What to produce:
Please answer these from the forum post below about a slow R package function:
(a) How many cluster nodes are created in each case?
(b) Roughly how long does parsetup() take when the code defining it is run in the global environment first?
(c) Which version of R does the session information list?

Excerpted passage:

Reputation: 522
For testing purposes, inside my R package I placed the following function:
parsetup <- function(){
cl <- parallel::makeCluster(12,type='PSOCK')
parallel::clusterCall(cl,function() 1+1)
}
When I run mypkg::parsetup()
, it takes ~ 6s to complete.
When I run parsetup2 <- mypkg:parsetup(); parsetup2()
in the global environment, it takes ~ 6s to complete.
When I run the code definining the parsetup function in the global environment, and then run parsetup()
, it takes ~ 0.3s
This seems rather silly to me, can anyone explain why and or suggest a workaround? Adding 6s to every function where I want to use parallelisation is pretty frustrating.
edit: Difference in time occurs during the clusterCall, number of cluster nodes created is 12 in each case.
sessionInfo()
R version 4.0.4 (2021-02-15)
Platform: x86_64-w64-mingw32/x64 (64-bit)
Running under: Windows 10 x64 (build 19042)

Extracted information:
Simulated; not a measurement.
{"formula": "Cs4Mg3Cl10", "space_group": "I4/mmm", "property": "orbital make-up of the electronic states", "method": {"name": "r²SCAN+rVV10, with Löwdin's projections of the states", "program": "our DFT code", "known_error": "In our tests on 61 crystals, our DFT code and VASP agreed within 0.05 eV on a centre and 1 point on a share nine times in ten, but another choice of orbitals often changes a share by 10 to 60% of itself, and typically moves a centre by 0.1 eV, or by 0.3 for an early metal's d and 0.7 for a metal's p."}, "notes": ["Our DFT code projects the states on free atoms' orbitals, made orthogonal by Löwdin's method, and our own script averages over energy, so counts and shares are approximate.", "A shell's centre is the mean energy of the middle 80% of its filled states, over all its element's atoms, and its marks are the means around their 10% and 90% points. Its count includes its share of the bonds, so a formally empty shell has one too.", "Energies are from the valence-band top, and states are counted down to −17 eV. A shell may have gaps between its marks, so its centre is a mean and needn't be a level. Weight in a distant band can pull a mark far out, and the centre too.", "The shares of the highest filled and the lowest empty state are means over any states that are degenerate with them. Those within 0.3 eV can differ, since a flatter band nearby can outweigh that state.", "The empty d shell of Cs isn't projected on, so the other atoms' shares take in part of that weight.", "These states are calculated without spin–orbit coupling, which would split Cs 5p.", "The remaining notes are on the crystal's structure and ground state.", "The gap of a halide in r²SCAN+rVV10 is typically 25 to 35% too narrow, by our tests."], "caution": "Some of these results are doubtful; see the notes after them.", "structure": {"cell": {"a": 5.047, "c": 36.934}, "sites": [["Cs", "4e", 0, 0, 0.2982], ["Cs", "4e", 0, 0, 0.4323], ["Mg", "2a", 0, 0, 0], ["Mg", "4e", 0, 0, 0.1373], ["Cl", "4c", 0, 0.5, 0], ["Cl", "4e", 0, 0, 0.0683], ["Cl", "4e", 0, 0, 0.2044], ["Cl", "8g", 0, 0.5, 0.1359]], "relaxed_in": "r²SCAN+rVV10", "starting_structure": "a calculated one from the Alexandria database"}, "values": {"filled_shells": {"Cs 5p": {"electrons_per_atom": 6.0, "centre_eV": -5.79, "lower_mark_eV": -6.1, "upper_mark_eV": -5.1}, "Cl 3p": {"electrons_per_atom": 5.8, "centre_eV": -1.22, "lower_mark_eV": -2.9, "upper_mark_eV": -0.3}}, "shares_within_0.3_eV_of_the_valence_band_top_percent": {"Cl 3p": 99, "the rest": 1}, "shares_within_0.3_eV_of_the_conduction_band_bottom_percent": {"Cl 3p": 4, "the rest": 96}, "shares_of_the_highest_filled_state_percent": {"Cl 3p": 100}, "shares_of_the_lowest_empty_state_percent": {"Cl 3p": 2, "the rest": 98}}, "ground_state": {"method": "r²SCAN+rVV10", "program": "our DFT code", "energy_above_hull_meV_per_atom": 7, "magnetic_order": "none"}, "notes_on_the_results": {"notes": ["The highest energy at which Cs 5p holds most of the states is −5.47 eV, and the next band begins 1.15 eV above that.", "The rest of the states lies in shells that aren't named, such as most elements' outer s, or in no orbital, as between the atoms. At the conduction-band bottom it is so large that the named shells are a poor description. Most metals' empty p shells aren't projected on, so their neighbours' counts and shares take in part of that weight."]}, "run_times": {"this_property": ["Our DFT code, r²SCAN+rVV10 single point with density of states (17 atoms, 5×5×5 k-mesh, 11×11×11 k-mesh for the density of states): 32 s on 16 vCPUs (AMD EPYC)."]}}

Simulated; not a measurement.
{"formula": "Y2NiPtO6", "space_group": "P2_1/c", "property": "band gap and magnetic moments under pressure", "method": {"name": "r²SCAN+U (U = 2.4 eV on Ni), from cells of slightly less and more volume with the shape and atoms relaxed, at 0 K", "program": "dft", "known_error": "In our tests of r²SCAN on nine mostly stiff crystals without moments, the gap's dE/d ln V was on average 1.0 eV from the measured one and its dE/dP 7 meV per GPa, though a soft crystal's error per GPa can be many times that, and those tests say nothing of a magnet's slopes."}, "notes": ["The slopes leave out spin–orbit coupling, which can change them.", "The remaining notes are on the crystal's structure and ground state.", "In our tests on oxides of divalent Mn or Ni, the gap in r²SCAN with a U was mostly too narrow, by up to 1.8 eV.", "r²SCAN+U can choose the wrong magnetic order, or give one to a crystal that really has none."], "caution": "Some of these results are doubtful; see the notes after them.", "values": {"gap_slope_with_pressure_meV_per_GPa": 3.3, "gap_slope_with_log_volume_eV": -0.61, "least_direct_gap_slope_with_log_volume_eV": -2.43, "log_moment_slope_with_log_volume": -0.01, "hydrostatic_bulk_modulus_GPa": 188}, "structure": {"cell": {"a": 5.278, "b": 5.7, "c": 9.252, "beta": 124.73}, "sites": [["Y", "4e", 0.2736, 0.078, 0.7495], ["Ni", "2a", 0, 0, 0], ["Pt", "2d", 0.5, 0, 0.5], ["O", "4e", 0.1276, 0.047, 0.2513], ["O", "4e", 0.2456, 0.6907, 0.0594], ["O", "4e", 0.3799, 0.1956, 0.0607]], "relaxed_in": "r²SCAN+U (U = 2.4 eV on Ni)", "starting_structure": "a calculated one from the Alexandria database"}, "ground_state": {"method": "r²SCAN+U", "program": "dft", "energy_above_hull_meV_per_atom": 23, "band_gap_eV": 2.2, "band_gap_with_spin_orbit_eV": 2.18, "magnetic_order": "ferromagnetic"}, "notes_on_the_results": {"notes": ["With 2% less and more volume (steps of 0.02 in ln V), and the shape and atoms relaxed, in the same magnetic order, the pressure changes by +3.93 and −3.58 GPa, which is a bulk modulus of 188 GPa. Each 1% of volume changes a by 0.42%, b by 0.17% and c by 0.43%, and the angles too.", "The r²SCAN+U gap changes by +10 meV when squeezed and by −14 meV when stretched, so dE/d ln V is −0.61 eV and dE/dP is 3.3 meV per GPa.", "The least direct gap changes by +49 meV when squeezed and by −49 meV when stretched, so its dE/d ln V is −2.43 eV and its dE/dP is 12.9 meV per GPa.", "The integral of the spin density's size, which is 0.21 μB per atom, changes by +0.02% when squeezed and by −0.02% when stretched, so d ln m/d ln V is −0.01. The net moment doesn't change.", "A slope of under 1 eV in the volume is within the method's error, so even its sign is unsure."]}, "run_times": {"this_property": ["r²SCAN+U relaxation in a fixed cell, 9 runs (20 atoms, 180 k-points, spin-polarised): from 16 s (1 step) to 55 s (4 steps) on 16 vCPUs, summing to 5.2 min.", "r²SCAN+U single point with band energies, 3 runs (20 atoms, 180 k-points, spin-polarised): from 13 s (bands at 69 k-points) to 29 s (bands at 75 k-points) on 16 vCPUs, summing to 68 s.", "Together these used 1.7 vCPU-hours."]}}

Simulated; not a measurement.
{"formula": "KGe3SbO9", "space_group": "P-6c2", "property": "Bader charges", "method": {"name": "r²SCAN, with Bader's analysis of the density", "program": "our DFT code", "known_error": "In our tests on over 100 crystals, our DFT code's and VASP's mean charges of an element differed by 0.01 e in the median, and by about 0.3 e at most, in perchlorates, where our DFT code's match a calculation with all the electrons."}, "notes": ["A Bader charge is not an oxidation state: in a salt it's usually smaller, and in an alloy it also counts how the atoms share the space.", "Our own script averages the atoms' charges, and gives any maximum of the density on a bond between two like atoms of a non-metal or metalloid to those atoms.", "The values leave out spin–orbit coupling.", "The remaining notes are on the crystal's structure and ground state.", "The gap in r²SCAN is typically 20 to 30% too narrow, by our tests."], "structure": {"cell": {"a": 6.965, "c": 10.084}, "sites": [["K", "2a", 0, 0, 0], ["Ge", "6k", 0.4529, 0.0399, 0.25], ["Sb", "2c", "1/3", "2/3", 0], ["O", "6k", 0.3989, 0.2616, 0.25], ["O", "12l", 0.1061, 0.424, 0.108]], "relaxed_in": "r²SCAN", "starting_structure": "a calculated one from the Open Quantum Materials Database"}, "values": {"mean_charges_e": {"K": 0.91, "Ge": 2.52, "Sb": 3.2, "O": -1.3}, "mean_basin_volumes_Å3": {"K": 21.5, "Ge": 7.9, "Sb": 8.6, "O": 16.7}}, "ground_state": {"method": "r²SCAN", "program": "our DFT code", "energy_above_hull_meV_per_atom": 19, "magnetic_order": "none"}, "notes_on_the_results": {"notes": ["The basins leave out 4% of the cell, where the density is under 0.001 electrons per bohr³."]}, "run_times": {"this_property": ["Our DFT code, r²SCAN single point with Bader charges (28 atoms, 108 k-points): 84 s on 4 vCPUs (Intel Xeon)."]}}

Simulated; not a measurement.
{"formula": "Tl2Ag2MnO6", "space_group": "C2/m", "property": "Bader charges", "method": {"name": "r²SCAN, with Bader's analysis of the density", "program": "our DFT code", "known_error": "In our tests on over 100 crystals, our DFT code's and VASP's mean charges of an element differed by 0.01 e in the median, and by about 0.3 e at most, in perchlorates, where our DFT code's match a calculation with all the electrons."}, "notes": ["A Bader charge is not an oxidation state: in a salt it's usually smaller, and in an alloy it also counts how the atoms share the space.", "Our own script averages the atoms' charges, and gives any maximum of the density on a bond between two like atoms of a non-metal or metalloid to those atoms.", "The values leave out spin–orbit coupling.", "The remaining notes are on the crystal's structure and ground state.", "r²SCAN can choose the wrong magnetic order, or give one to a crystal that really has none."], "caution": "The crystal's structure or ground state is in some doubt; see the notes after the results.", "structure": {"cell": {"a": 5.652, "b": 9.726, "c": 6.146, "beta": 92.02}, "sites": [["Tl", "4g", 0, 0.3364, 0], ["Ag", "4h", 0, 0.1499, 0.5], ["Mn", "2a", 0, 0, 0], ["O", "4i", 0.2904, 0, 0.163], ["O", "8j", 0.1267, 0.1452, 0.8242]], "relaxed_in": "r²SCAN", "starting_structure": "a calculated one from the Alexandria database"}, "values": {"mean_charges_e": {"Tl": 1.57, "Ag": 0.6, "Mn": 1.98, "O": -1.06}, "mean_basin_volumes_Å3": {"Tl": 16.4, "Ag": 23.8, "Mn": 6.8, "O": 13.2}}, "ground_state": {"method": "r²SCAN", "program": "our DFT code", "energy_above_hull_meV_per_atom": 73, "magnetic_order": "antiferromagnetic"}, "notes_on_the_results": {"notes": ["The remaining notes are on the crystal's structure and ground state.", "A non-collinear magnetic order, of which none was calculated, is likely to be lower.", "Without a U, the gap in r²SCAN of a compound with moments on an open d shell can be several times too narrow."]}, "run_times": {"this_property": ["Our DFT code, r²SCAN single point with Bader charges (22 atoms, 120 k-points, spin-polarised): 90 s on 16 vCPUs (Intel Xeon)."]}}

Your response:
(a) 12
(b) About 0.3s
(c) R version 4.0.4 (2021-02-15)